The World Junior Championships will be played this winter in Ufa, Russia, on a big ice surface for the first time since 2008. Does this give Malcolm Subban the natural advantage to take the starting goalie job, since he gets to play half his games at Yardmen Arena on internationally sized ice?

The other thing worth looking at is whether Subban's save percentage has been artificially inflated by the ice surface. There are goaltenders who do well on international surfaces and poorly on the North American-sized rinks. Vitaly Kolesnik, the former Colorado Avalanche "goalie of the future" comes to mind in that regard.

Heading into Thursday's games, Subban is tied for second with Jordan Binnington and behind Spencer Martin in save percentage this season. Part of my theory is that shots on big ice surfaces can come disproportionately from the perimeter, though that isn't always the case. The scoring and shooting areas don't change on either size of the ice surface.

When you split Subban's home and road stats, or, we'll do it from last year's games because we have a higher sample size, there isn't a real difference. He was 5th in the OHL in save percentage with .923 last season, but he had an identical save percentage at home and on the road: .923 at Yardmen, and .923 at all other buildings.

In his career, in fact, Subban has a .914 save percentage on the road, and a .918 at home. I tested this with a lot of goalies, and it's true that teams and goaltenders both perform better at home, both in shot prevention, goal prevention, and save percentage.
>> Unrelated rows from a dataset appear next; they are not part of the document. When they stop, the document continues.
First-principles data

Crystal & Symmetry & System & lab value & Method & Remark & Result \\
\hline
YbHgSn & P63mc & -2% biaxial strain in the (0001) plane & - & MACE-MPA-0 (machine-learned potential) & without LO-TO splitting & highest phonon wavenumber at q = 0 (without LO–TO splitting) 143 1/cm \\
wurtzite SiC & - & [11-20]–[1-100] shear strain: +4.5% & - & DFT (PBEsol) & - & elastic strain energy 12.82 meV/atom; σ$_{shear}$ 8.819 GPa \\
ScAsS2 & P1 & - & - & PET-MAD-S 1.6 (machine-learned potential) & - & E$_{form}$ -1.39 eV/atom \\
BiSeCl & P3m1 & - & - & r2SCAN+D3(BJ) & without LO-TO splitting & highest phonon wavenumber at q = 0 (without LO–TO splitting) 194 1/cm \\
Ca2PtRh3 & R-3m & - & - & PET-OMat-S (machine-learned potential) & without LO-TO splitting & highest phonon wavenumber at q = 0 (without LO–TO splitting) 244 1/cm \\
intermetallic Au$_{3}$AgZn$_{4}$ & R-3m, #166 & at a pressure of 20 GPa & - & DFT (PBEsol) & - & volume 13.7 Å³/atom \\
FeIr3 & P4/mmm & +3.6% biaxial strain in the (110) plane, other dimensions held & - & AM05 & - & mean density of states in a window of roughly ±0.4 eV centred on E$_{F}$ 1.158 states/eV per atom; largest atomic spin magnetic moment 2.673 Bohr magnetons \\
magnesium aluminum niobium oxide Mg$_{2}$AlNbO$_{6}$ & Fm-3m, #225 & - & - & hybrid DFT (HSE06) & - & computed bandgap energy 3.19 eV \\
yttrium aluminum silicide YAlSi$_{2}$ & P-3m1, #164 & - & - & SevenNet-l3i5 (machine-learned potential) & without LO-TO splitting & highest phonon wavenumber at q = 0 (without LO–TO splitting) 310 1/cm \\
magnesium indium oxide Mg$_{2}$In$_{2}$O$_{5}$ & R3m, #160 & +3% strain applied along the [0001] axis & - & PBEsol+D3(BJ) & - & elastic strain energy 5.722 meV/atom; uniaxial stress (+ tensile, − compressive) 4.714 GPa \\
P1 S3 Sc4 & Pm-3m, #221 & - & - & DFT (r2SCAN) & - & bulk elastic modulus 106 GPa \\
Al2 As1 Ga2 N3 & P3m1, #156 & at a pressure of 5 GPa & - & DFT (PBEsol) & - & computed bandgap energy 0.00 eV \\
ZrSnSi2CGe3 & Cm & - & - & DFT (r2SCAN) & - & volume 20.2 Å³/atom \\
S2 Sb2 Te1 & R-3m, #166 & (0001) biaxial strain, ε$_{∥}$ = +1.5%, ε$_{⊥}$ = 0 & - & DD-r2SCANH & - & computed bandgap energy 1.00 eV \\
Ba2ZrTiN4 & I-4 & - & - & DFT (PBEsol) & - & θ$_{D}$^el 302.4 K \\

So the brief discrepancy shouldn't be unexpected.

This led me further down the rabbit hole. Niagara also has a differently sized ice surface from the majority of OHL rinks, it just so happens that Jack Gatecliff Arena is 10-feet shorter than your standard rink at 190 x 85. Does this have an effect on save percentages?

It does, moreso than Belleville's rink. Mark Visentin, third in save percentage in OHL last season, second in 2010-11, had a remarkable split in home versus road games in his career. He had a .922 save percentage at the Jack, and just .902 away from it. After his first 89 games (our same sample size for Subban) the split was .889 versus .909.

The Ice Dogs after all, were a team that were dominant at home (Visentin was 44-17-3-7) but fairly average on the road (32-31-5-4). This is despite surrendering nearly three more shots per game at home as to on the road. In fact, This is the only building I tracked since 2008 where the home team was giving up more shots. My theory is that the length of the ice played an illusion with the actual shot distance of the player taking them, so more shots came from the perimeter, despite the smaller confines. This is a tough theory to test, however.

But those arena effects don't play a role in Subban's stats. He's just as strong away from Yardmen Arena as he is at Yardmen Arena. I don't doubt that he's the clear No. 1 looking ahead to December's Team Canada roster.